Case 2: Recovery After a Stumble A KGC candidate, a finance professional, gave a solid presentation on "Building Investment Thesis Under Uncertainty." But partway through, he lost his train of thought for about 10 seconds. It was awkward. He paused, took a breath, and said, "Let me collect my thoughts." Then he continued smoothly. When the interviewer asked about that moment, he was honest: "I got nervous and lost my place. It's a good reminder that I need to be more comfortable with pauses and ambiguity. The substance is there; I just need to manage my delivery anxiety." That humility and self-awareness impressed the interviewer more than if he'd been flawless. He was admitted.
Case 3: Personal Topic, Deep Reflection A KGC student, a management consultant considering a career change, presented "Learning to Delegate: How I Moved from Micromanager to Enabler." She opened with a vulnerable moment: early in her career, she struggled to trust her team; she needed to control everything. She shared a specific project where this cost her the team's confidence and nearly derailed a client relationship. Then she walked through her learning journey: feedback from a mentor, behavioral coaching, shifting her leadership model.
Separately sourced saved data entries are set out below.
DFT results

## monoclinic hafnium oxide, copper in an interstitial position, charge +1
DFT (r2SCAN) results
Bader charge of one O atom 3.3 Å from the defect center: -1.30 e
Bader charge of one Hf atom 3.3 Å from the defect center: 2.67 e

## hydroxylated α-Al₂O₃(0001) (15.3 bridging OH/nm²), surface O atom (bonded to 2 Al, and to Mo of the adsorbate; 0.1 Å below the adsorbate-free surface's top heavy atom; one of 2 alike) beside the adsorbed product of the step O-H* + O-MoF5* → (O)2MoF4* + HF (earlier: MoF6 binds at O-H and loses F as HF), coverage 0.73 per nm²
r²SCAN on r²SCAN+rVV10 geometries results
remark: the product may have lower forms
Bader effective charge of oxygen in the ground state: -1.24 e
Q_Bader of O (final state, incl. core-hole charge): -0.80 e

She closed with how this relates to her MBA goals: "I want to lead at a bigger scale, which requires even deeper delegation and empowerment. The MBA's organizational behavior content and leadership development will deepen my growth in this area." That combination of vulnerability, reflection, and clear connection to MBA goals resonated. Admitted with a 25% scholarship.
Expert Interview Coaching

Dr. Karan Gupta's Interview Advice
Expert Advice from Dr. Karan Gupta
HEC Paris's presentation-centric format is one of the most distinctive interview experiences in European MBAs. Many candidates fear it because it's less standardized. But that's exactly the point. The school wants to see your thinking clearly, without the buffer of essays and application forms. You're standing up, delivering an argument, and defending it in real-time.
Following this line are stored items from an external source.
Computed values

Ga1 Pt1 Zr4 (I422, No. 97), (100)-oriented surface, 6.7 Å film; r2SCAN meta-GGA; average nearest-neighbor distance 2.742 angstrom; slab thickness between the outermost nuclei 4.800 angstrom; minimum atomic pair distance r_min 2.676 angstrom
Gd2 Ge2 O7 (P1, No. 1); DFT (PBEsol); unit cell dimension a 6.745 angstrom; b 6.755 angstrom; lattice constant c 6.894 angstrom
α-GaN, Re at the Ga position, 6.25% Re; r²SCAN+D3(BJ)-ATM; computed max. energy gap near E_F 2.551 eV; computed E_gap (HOMO-LUMO) 0.000 eV; vs experiment: undoped GaN (wurtzite, P63mc): band gap = 3.44 eV (300 K)
FeCo5 (P-62m), Ru substituting for Fe, 1 in 6; r2SCAN meta-GGA (remark: doubtful); net spin magnetisation per cell 66.4 μB
Ag1 In2 Mn1 Te4 (I-42m, No. 121); r²SCAN+rVV10; DOS within ~0.4 eV of E_F 0.329 states/eV per atom; spin polarization P close to the Fermi level -42.30 %; highest spin magnetic moment among all atomic sites 4.378 μB
ordered Ta0.5Nb0.5C (P-1, No. 2), neutral Nb vacancy (site 1 of 2), 32-atom cell, from the pure elements; r2SCAN meta-GGA; formation energy 4.3 eV
ordered HfS1.5Se0.5 (Pm, No. 6); HSE06+D3 (remark: doubtful); average electron effective mass 0.56 m₀
Al3 Co1 Mn2 (P4/mmm, No. 123); DFT (PBEsol); unit cell dimension a 2.767 angstrom; lattice constant c 9.592 angstrom
Ti2GaN (P63/mmc), Sn substituting for Ti, 1 in 16; rev-vdW-DF2; DOS within ~0.4 eV of E_F 0.454 states/eV per atom
Br1 H2 I1 Sr2 (P4mm, No. 99), neutral I on the Br site, 24-atom cell, from the pure elements; HSE06 hybrid DFT (remark: doubtful: it includes the strain energy of another functional's geometry); formation energy 0.7 eV
As1 Br2 Mg2 Sb1 Te4 (Cm, No. 8); AM05; enthalpy of formation -0.6 eV per atom
M-type GdTaO4 (C2/c, No. 15), (110)-oriented surface, 14.4 Å film; DFT (PBEsol); average nearest-neighbor distance 1.964 angstrom; slab thickness between the outermost nuclei 13.39 angstrom; minimum atomic pair distance r_min 1.845 angstrom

The biggest insight I've gained from coaching dozens of HEC admits: the topic choice matters less than the execution and reflection. I've seen students admitted with presentations on wildly different topics—from supply chain sustainability to learning management styles to navigating family dynamics while building a career. What they shared: passion, clarity, and genuine learning. The interviewer felt that person's investment in the idea.
One pattern I've noticed: candidates who choose "safe" topics (business strategies, professional achievements) often struggle. The presentation becomes generic, and the interviewer zones out. Candidates who choose topics that reveal them—vulnerabilities, values, growth edges—create energy. The interviewer leans in. That's the difference between a strong interview and an exceptional one.
My final advice: Don't overthink the presentation design. The polish matters less than authenticity. If you're genuinely curious about something, that comes through. If you're performing for the interviewer, that comes through too. Be yourself. That's what HEC is evaluating.